• _Task goal_: According to the article about the Cargolifter airship, how much equity was the new company CL Cargolifter raising?

• _Source document_:
------------------------
BERLIN – The men whose failed attempt in Germany to build a huge cargo-carrying airship wiped out hundreds of millions of euros three years ago have returned to the fray, saying they are testing the market again for the Cargolifter.

Carl von Gablenz, the former chief executive, and associates said in Berlin late Thursday they had formed a new company named CL Cargolifter to promote the idea and were raising 250,000 euros in equity.

“The Cargolifter idea has survived the economic crash,” said Gablenz. The June 2002 bankruptcy of the original dirigible venture left 74,000 stockholders nothing from the 320 million euros they had invested and state authorities lost their 41-million-euro subsidy.

Since the crashes 70 years ago of several airships including the Hindenburg in 1937 destroyed confidence in dirigibles, visionaries have dreamed of reviving airships as a cheaper alternative to heavier-than-air aircraft.

But independent engineers said that delivering 160-ton loads by airship would not work, because costly mooring facilities were needed at all the destinations to move ballast onto the Cargolifter.

Another German airship maker, Zeppelin, has built three passenger airships. Two are for providing joyrides and one went into use this month in South Africa doing geological surveys. Elsewhere, blimps are in use as advertising platforms.

A hangar that was put up at Brand near Berlin as a factory for the Cargolifter has been converted into a vacation result named Tropical Islands, but visitor numbers for the project have disappointed.

The dissolution of the original Cargolifter company is still being held up by legal disputes.
------------------------
• _Record extracts_:
{"compound": "monoclinic NaNbSiO5", "space_group": "C2/c", "system": "(001) surface plane", "method": "ML-RPBE", "C adsorption energy (RPBE) [eV]": 4.5}
{"compound": "trigonal Au2Sb3Te", "space_group": "P-3m1", "system": "(0001) surface plane", "method": "ML-RPBE", "H adsorption energy (RPBE) [eV]": 0.5}
{"compound": "tetragonal HfTa2B", "space_group": "P4/nmm", "system": "(001) surface plane", "method": "an ML model of the study of adsorption in HSE06 (starting from r2SCAN's structures)", "HSE06 adsorption energy of H [eV]": -0.9}
{"compound": "orthorhombic HfVZn2", "space_group": "Pmn21", "system": "(010) surface plane", "method": "an ML model of the study of adsorption in HSE06 (starting from r2SCAN's structures)", "HSE06 adsorption energy of COOH [eV]": -2.1}
{"compound": "orthorhombic Ga2GeO5", "space_group": "Pnnm", "system": "(100) surface plane", "method": "an ML model of the study of adsorption in HSE06 (starting from r2SCAN's structures)", "HSE06 adsorption energy of H [eV]": -0.3}
{"compound": "monoclinic Lu5Ir2Ba12", "space_group": "C2/m", "system": "(001) surface plane", "method": "ML-r2SCAN", "ΔE_H* (r2SCAN) [eV]": -0.8}
{"compound": "Nb3Sb", "space_group": "Pm-3n", "system": "(211) surface", "method": "an ML model of the study of adsorption in HSE06+D4 (starting from r2SCAN's structures)", "HSE06+D4 adsorption energy of oxygen [eV]": -2.7}
{"compound": "trigonal LuScTiRu3", "space_group": "P3m1", "system": "(0001) surface plane", "method": "ML-RPBE", "H adsorption energy (RPBE) [eV]": -0.8}
{"compound": "orthorhombic La5Sb4Te", "space_group": "Immm", "system": "(101) surface plane", "method": "an ML model of the study of adsorption in HSE06 (starting from r2SCAN's structures)", "HSE06 adsorption energy of CO [eV]": -0.6}
{"compound": "monoclinic Sc5PbS5", "space_group": "C2/m", "system": "(010) surface plane", "method": "ML-RPBE", "O adsorption energy (RPBE) [eV]": -0.7}
{"compound": "monoclinic Sc4Ta2AlZn3", "space_group": "P2/m", "system": "(100) surface plane", "method": "ML-r2SCAN", "NH3 adsorption energy (r2SCAN) [eV]": -1.2}
{"compound": "Mg3Fe4Ga", "space_group": "R-3m", "system": "(01-18) surface", "method": "ML-RPBE", "Cl adsorption energy (RPBE) [eV]": -1.8}
{"compound": "cubic Ba2AlTaO6", "space_group": "Fm-3m", "system": "(211) surface plane", "method": "ML-RPBE", "N adsorption energy (RPBE) [eV]": 2.1}
{"compound": "monoclinic PdPtBi6", "space_group": "C2/m", "system": "(112) surface plane", "method": "an ML model of the study of adsorption in HSE06 (starting from r2SCAN's structures)", "HSE06 adsorption energy of H [eV]": 0.1}
{"compound": "FeRh4", "space_group": "I4/m", "system": "(100) surface", "method": "ML-RPBE", "H adsorption energy (RPBE) [eV]": -0.4}
{"compound": "orthorhombic Zr4SnN2", "space_group": "Cmcm", "system": "(021) surface plane", "method": "an ML model of the study of adsorption in HSE06+D4 (starting from r2SCAN's structures)", "HSE06+D4 adsorption energy of chlorine [eV]": -3.2}
{"compound": "tetragonal HfAuZn3", "space_group": "I4mm", "system": "(100) surface plane", "method": "ML-r2SCAN", "H2O adsorption energy (r2SCAN) [eV]": -0.9}
{"compound": "rhombohedral Zn4Fe6Ag6Sn4Pd", "space_group": "R3m", "system": "(0001) surface plane", "method": "an ML model of the study of adsorption in HSE06 (starting from r2SCAN+rVV10's structures)", "HSE06 adsorption energy of S [eV]": -0.3}
{"compound": "ZnInSn", "space_group": "P-1", "system": "(100) surface", "method": "ML-RPBE", "ΔE_ads(OH) at the RPBE level [eV]": 0.2}
{"compound": "monoclinic Hf3TeSb7", "space_group": "P21/m", "system": "(100) surface plane", "method": "ML-RPBE", "N adsorption energy (RPBE) [eV]": -0.2}
{"compound": "PtAl2", "space_group": "P-3m1", "system": "(0001) surface", "method": "an ML model of the study of adsorption in HSE06 (starting from r2SCAN's structures)", "HSE06 adsorption energy of H [eV]": -0.2}
{"compound": "orthorhombic Nd2NiO4", "space_group": "Cmce", "system": "(111) surface plane", "method": "ML-RPBE", "C adsorption energy (RPBE) [eV]": 3.8}
{"compound": "Th5Mg3Zr5In3AgPt", "space_group": "P42/nnm", "system": "(100) surface", "method": "an ML model of the study of adsorption in HSE06 (starting from r2SCAN's structures)", "HSE06 adsorption energy of S [eV]": -3.6}
{"compound": "CoY5(InO3)6", "space_group": "P-1", "system": "(122) surface", "method": "an ML model of the study of adsorption in HSE06 (starting from r2SCAN's structures)", "HSE06 adsorption energy of H2O [eV]": -1.1}
{"compound": "orthorhombic BaAg", "space_group": "Pnma", "system": "(101) surface plane", "method": "ML-r2SCAN", "ΔE_S* (r2SCAN) [eV]": -3.0}
{"compound": "monoclinic Sr2Mg15Al5Zn4", "space_group": "P2/m", "system": "(001) surface plane", "method": "an ML model of the study of adsorption in HSE06+D4 (starting from r2SCAN's structures)", "adsorption energy E_ads of OH calculated using HSE06 with the D4 dispersion correction [eV]": -1.7}
{"compound": "AlGaSi2", "space_group": "Fm-3m", "system": "(100) surface", "method": "ML-RPBE", "N adsorption energy (RPBE) [eV]": -0.3}
{"compound": "Mg6CuSi6Ag3Pt2", "space_group": "R-3m", "system": "(10-14) surface", "method": "an ML model of the study of adsorption in HSE06+D4 (starting from r2SCAN+rVV10's structures)", "HSE06+D4 adsorption energy of hydrogen [eV]": -0.5}
{"compound": "tetragonal Co4Si3O12", "space_group": "I-42d", "system": "(110) surface plane", "method": "an ML model of the study of adsorption in HSE06 (starting from r2SCAN's structures)", "HSE06 adsorption energy of F [eV]": 0.7}
{"compound": "monoclinic Ni3Sn4", "space_group": "C2/m", "system": "(20-1) surface plane", "method": "ML-RPBE", "H adsorption energy (RPBE) [eV]": 0.0}
{"compound": "hexagonal Ba2Zn15CrGaNi", "space_group": "P63/mmc", "system": "(0001) surface plane", "method": "ML-r2SCAN", "ΔE_F* (r2SCAN) [eV]": -2.0}
{"compound": "orthorhombic Y2Ti4W2N5", "space_group": "Amm2", "system": "(010) surface plane", "method": "an ML model of the study of adsorption in HSE06 (starting from r2SCAN+rVV10's structures)", "HSE06 adsorption energy of O [eV]": -2.6}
------------------------
• _The completed task_: 250,000 euros